The materials of amorphous metals itself are more expensive than electromagnetic steel at almost two times the price. However, for electromagnetic steel, the iron core is made by punching out shapes. During this process, scrap metal is created. With this manufacturing method, about 40 percent of the material is used while 60 percent becomes scrap metal. In short, 60 percent is wasted. With the amorphous metal iron core that we developed, many sheets of amorphous foil can be manufactured simply by cutting it with a shear. With this method, absolutely no scrap metal is generated. By eliminating waste, we effectively absorbed the price difference between electromagnetic steel and amorphous metals. This is the result of research by the business divisions and the Research & Development Group's production technology research divisions.

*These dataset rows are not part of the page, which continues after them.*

First-principles data

Calculations on cubic Ga$_{4}$GeS$_{4}$ (Pa$\bar{3}$) with HSEsol yield a calculated least direct gap of 2.94 eV, a calculated band gap with spin-orbit coupling of 2.90 eV, a density of 4.30 g/cm³ and an energy above competing phases of 2 meV/atom.
With HSE06, we obtain for monoclinic CuGeP$_{3}$Si (Cm) a calculated least direct gap of 0.42 eV, a density of 3.83 g/cm³ and an energy above competing phases of 8 meV/atom.
With HSE06, we obtain for cubic BiO$_{6}$Rb$_{2}$Ta (Fm$\bar{3}$m) a calculated least direct gap of 2.00 eV, a density of 7.91 g/cm³ and an energy above competing phases of 87 meV/atom.
Calculations on orthorhombic InTe$_{6}$Y$_{3}$ (Cmc2$_{1}$) with HSE06 yield a calculated least direct gap of 1.62 eV.
With HSE06, we obtain for orthorhombic FNTi (Pmmn) a calculated least direct gap of 1.71 eV.
Calculations on HgGaAlGeAs4 (P-421m) with HSE06 yield a calculated least direct gap of 0.86 eV.
Calculations on orthorhombic Bi$_{3}$O$_{7}$Sn (C222$_{1}$) with HSE06 yield a calculated least direct gap of 0.74 eV.
When NOF (solid) is measured, the density is 1.719 g/cm³. Calculations on NOF (P212121) with HSE06+D3 yield a calculated least direct gap of 5.50 eV, a density of 1.65 g/cm³ and an energy above competing phases of 4 meV/atom.
With HSE06, we obtain for AgHCl2 (R3m) a calculated least direct gap of 4.02 eV.
Calculations on tetragonal BaO$_{6}$PbTi$_{2}$ (P4mm) with r²SCANh yield a calculated least direct gap of 3.47 eV and a density of 7.04 g/cm³.
Calculations on monoclinic BBiF$_{4}$HgZn (C2) with r2SCAN yield a calculated least direct gap of 1.20 eV.
With HSE06, we obtain for OsSe2 (Pa-3) a calculated least direct gap of 0.64 eV.
With HSE06, we obtain for orthorhombic InN$_{4}$PZn$_{2}$ (Pmn2$_{1}$) a calculated least direct gap of 2.85 eV, a density of 6.00 g/cm³ and an energy above competing phases of -4 meV/atom.
Calculations on monoclinic AsBiO$_{3}$ (Pc) with r²SCAN+D4 yield a calculated least direct gap of 3.49 eV.
With HSE06, we obtain for LiNd2HO3 (Immm) (remark: 4f levels left out) a calculated least direct gap of 4.15 eV.
Calculations on Li6ZnO4 (P42/nmc) with HSE06 yield a calculated least direct gap of 5.50 eV.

Upon graduating a technical high school at the age of 18, I joined Hitachi. I studied at Hitachi's vocational school called Hitachi Keihin Technical College and had the privilege of going to the University of Tokyo as a researcher, compiling experience as a researcher. For a while after joining Hitachi, I was engaged in developing production technology, but as I was involved in the production technology of motors, I was given the responsibility of designing motors. In 2006, I earned my Doctor of Engineering with a thesis titled, "Research on Attaining High-Performance Motors with Split Core Structured Permanent Magnate Synchronous Motors." I also earned qualifications as Professional Engineer.
My work with amorphous metals started with a producer-driven need to use amorphous metal materials, and in the process of productization, various companies in Hitachi group cooperated and provided both manpower and wisdom to launch a new motor. I believe that smooth communication between groups played an important role in our success.
The axial-gap motor that we used for this industrial motor is unique and is not a motor that is commonly used. That is, users will not have the proper knowhow to use it to its fullest. In the future, I hope to expand the number of motors that use amorphous metals.